One of the best ways to monitor KPIs is to use KPI dashboards. Predominantly in-built and connected to your central business management system, KPI dashboards or control desks can be personalised to specific KPIs, providing real-time alerts and updates when you and your team need them most.
In today’s competitive marketplace, KPIs are essential to maintaining market position and edging competitors. They provide a means of measuring performance on a granular level, so that you can refine your processes and workflows to better suit changing customer demands – and understand when something isn’t working.
Without KPIs, your business would rely on guesswork. Predicting reasons why sales are down is never a good response; you need KPIs to make the right decisions and drive your business forward.
It’s for this reason, too, that aligning KPIs across both eCommerce and physical stores is so important. If one area of your business begins to decline or out-pace the other, you need to be in a position to understand why, so you can prioritise resources and respond to changing operational conditions.
Aligning KPIs across your sales channels is a great way to benchmark overall company performance and discover your most valuable revenue streams. Such insights can help you to better structure your operations to ensure that the most high-value sales channels are prioritised, as well as to highlight where improvements are needed.
Here, we offer some essential tips on how to better align KPIs across your business:
- Align your KPIs to your business’ strategic direction – aligning future sales KPIs relies on having a sound, long-term strategy. For example, if you see eCommerce becoming your main source of revenue, utilising KPIs across both your digital and physical stores which help to support and enable this should be your primary objective.
- Align KPIs to business processes – focusing on high-level objectives will only get you so far when it comes to monitoring KPIs. To get genuine, high-value insights from across your various sales channels, you need to look at individual business processes. Aligning KPIs with day-to-day processes will provide a real-time, frontline view of what’s working and what isn’t, so you and your team can implement improvements more readily. If, for example, you need to ensure all deliveries have left your warehouse by 4pm to facilitate next-day delivery, you set up a KPI control desk in your ERP system with a traffic light system forewarning you of any issues.
- Utilise KPI dashboards and software ‘control desks’– as touched on above, KPI dashboards have emerged as a powerful way to keep track of your performance indicators. Flexible and fully integrated business management software makes it incredibly easy to monitor progress and performance on several fronts – ideal for businesses that need an all-compassing view of their various sales channels. Such tools provide personalised alerts in multiple formats, so you and your team can monitor metrics anywhere, anytime.

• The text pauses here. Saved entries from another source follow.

{"compound": "TiSi2Se6", "space_group": "P-31m", "method": "r²SCAN", "crystal density [g/cm^3]": 5.158, "mean nearest-neighbour distance [Å]": 2.466, "unit-cell edge length a [Å]": 6.184, "lattice parameter c [Å]": 5.617, "average nearest-neighbor distance at the 3-coordinate Se site [Å]": 2.492}
{"compound": "BaSrAuZn", "space_group": "R3m", "method": "r²SCAN", "crystal density [g/cm^3]": 5.404, "mean nearest-neighbour distance [Å]": 3.009, "unit-cell edge length a [Å]": 4.609, "lattice parameter c [Å]": 24.41, "average nearest-neighbor distance at the 3-coordinate Au site [Å]": 2.661}
{"compound": "Sn5GeSi4C2", "space_group": "Cm", "method": "r²SCAN", "crystal density [g/cm^3]": 5.091, "mean nearest-neighbour distance [Å]": 2.178, "unit-cell edge length a [Å]": 6.871, "unit-cell edge length b [Å]": 11.77, "lattice parameter c [Å]": 6.869, "angle between the a and c axes of the conventional cell [°]": 109.5}
{"compound": "NaBSiS4", "space_group": "I-4", "method": "r²SCAN", "crystal density [g/cm^3]": 2.244, "mean nearest-neighbour distance [Å]": 2.079, "unit-cell edge length a [Å]": 5.897, "lattice parameter c [Å]": 8.093, "average nearest-neighbor distance at the 4-coordinate Na site [Å]": 2.676}
{"compound": "Hf2RuCu", "space_group": "Fm-3m", "method": "r²SCAN", "crystal density [g/cm^3]": 12.82, "mean nearest-neighbour distance [Å]": 2.800, "unit-cell edge length a [Å]": 6.465, "average nearest-neighbor distance at the 8-coordinate Ru site [Å]": 2.800}
{"compound": "Ta4Nb2MoW5", "space_group": "I4mm", "method": "r²SCAN", "crystal density [g/cm^3]": 15.88, "mean nearest-neighbour distance [Å]": 2.789, "unit-cell edge length a [Å]": 4.562, "lattice parameter c [Å]": 19.34, "Mo–neighbour distance averaged over the 8 closest atoms [Å]": 2.791, "W–neighbour distance averaged over the 8 closest atoms [Å]": 2.793}
{"compound": "Ba2Y2Ag2SeS5", "space_group": "Cm", "method": "r²SCAN", "crystal density [g/cm^3]": 4.972, "mean nearest-neighbour distance [Å]": 2.764, "unit-cell edge length a [Å]": 17.58, "unit-cell edge length b [Å]": 4.091, "lattice parameter c [Å]": 8.656, "angle between the a and c axes of the conventional cell [°]": 103.2}
{"compound": "MgSnO3", "space_group": "Imma", "method": "r²SCAN", "crystal density [g/cm^3]": 5.591, "mean nearest-neighbour distance [Å]": 2.016, "unit-cell edge length a [Å]": 5.582, "unit-cell edge length b [Å]": 7.813, "lattice parameter c [Å]": 5.203, "Mg–neighbour distance averaged over the 5 closest atoms [Å]": 2.125}
{"compound": "Al4NP3", "space_group": "P3m1", "method": "r²SCAN", "crystal density [g/cm^3]": 2.503, "mean nearest-neighbour distance [Å]": 2.182, "unit-cell edge length a [Å]": 3.688, "lattice parameter c [Å]": 12.10, "d_avg (Al site to first-shell neighbours) [Å]": 2.256}
{"compound": "VNbCN", "space_group": "R-3m", "method": "GGA-PBEsol", "crystal density [g/cm^3]": 7.229, "mean nearest-neighbour distance [Å]": 2.100, "unit-cell edge length a [Å]": 3.022, "lattice parameter c [Å]": 29.60, "average nearest-neighbor distance at the 6-coordinate Nb site [Å]": 2.193}
{"compound": "TiFe2Ga", "space_group": "Fm-3m", "method": "GGA-PBEsol", "crystal density [g/cm^3]": 8.008, "mean nearest-neighbour distance [Å]": 2.490, "unit-cell edge length a [Å]": 5.751, "average nearest-neighbor distance at the 8-coordinate Ti site [Å]": 2.490, "experimental value": "a = 5.854 Å (diffraction)"}
{"compound": "In6PSb4As", "space_group": "C2", "method": "r²SCAN", "crystal density [g/cm^3]": 5.497, "mean nearest-neighbour distance [Å]": 2.687, "unit-cell edge length a [Å]": 6.376, "unit-cell edge length b [Å]": 19.06, "lattice parameter c [Å]": 6.373, "angle between the a and c axes of the conventional cell [°]": 90.02}
{"compound": "BaPtAuIn", "space_group": "R3m", "method": "r²SCAN", "crystal density [g/cm^3]": 10.01, "mean nearest-neighbour distance [Å]": 2.901, "unit-cell edge length a [Å]": 4.707, "lattice parameter c [Å]": 16.71, "average nearest-neighbor distance at the 14-coordinate Ba site [Å]": 3.653}
{"compound": "molybdenum dichloride dioxide", "space_group": "Cc", "method": "r2SCAN+rVV10", "crystal density [g/cm^3]": 3.169, "mean nearest-neighbour distance [Å]": 1.949, "unit-cell edge length a [Å]": 14.30, "unit-cell edge length b [Å]": 3.928, "lattice parameter c [Å]": 7.700, "angle between the a and c axes of the conventional cell [°]": 105.5, "experimental value": "MoO2Cl2 (phase not stated): density 3.31 g/cm³ (290 K)"}
{"compound": "Cu2Ga4As2SeS3", "space_group": "C2", "method": "r²SCAN", "crystal density [g/cm^3]": 4.936, "mean nearest-neighbour distance [Å]": 2.341, "unit-cell edge length a [Å]": 5.474, "unit-cell edge length b [Å]": 16.41, "lattice parameter c [Å]": 5.475, "angle between the a and c axes of the conventional cell [°]": 90.19}
{"compound": "Ru2NiAl3", "space_group": "Cmmm", "method": "r²SCAN", "crystal density [g/cm^3]": 7.399, "mean nearest-neighbour distance [Å]": 2.523, "unit-cell edge length a [Å]": 4.106, "unit-cell edge length b [Å]": 12.36, "lattice parameter c [Å]": 3.023, "average nearest-neighbor distance at the 14-coordinate Ni site [Å]": 2.711}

- Make use of KPIs on the go – getting the right information when you need it is critical to day-to-day decision-making and task management. Having KPI alerts and updates transferred to mobile devices in real-time means you never miss out on insights that can impact your business in the here and now. And with a growing number of businesses now working on a flexible or remote-working basis, on-the-go access to KPI updates is essential for business progress and control.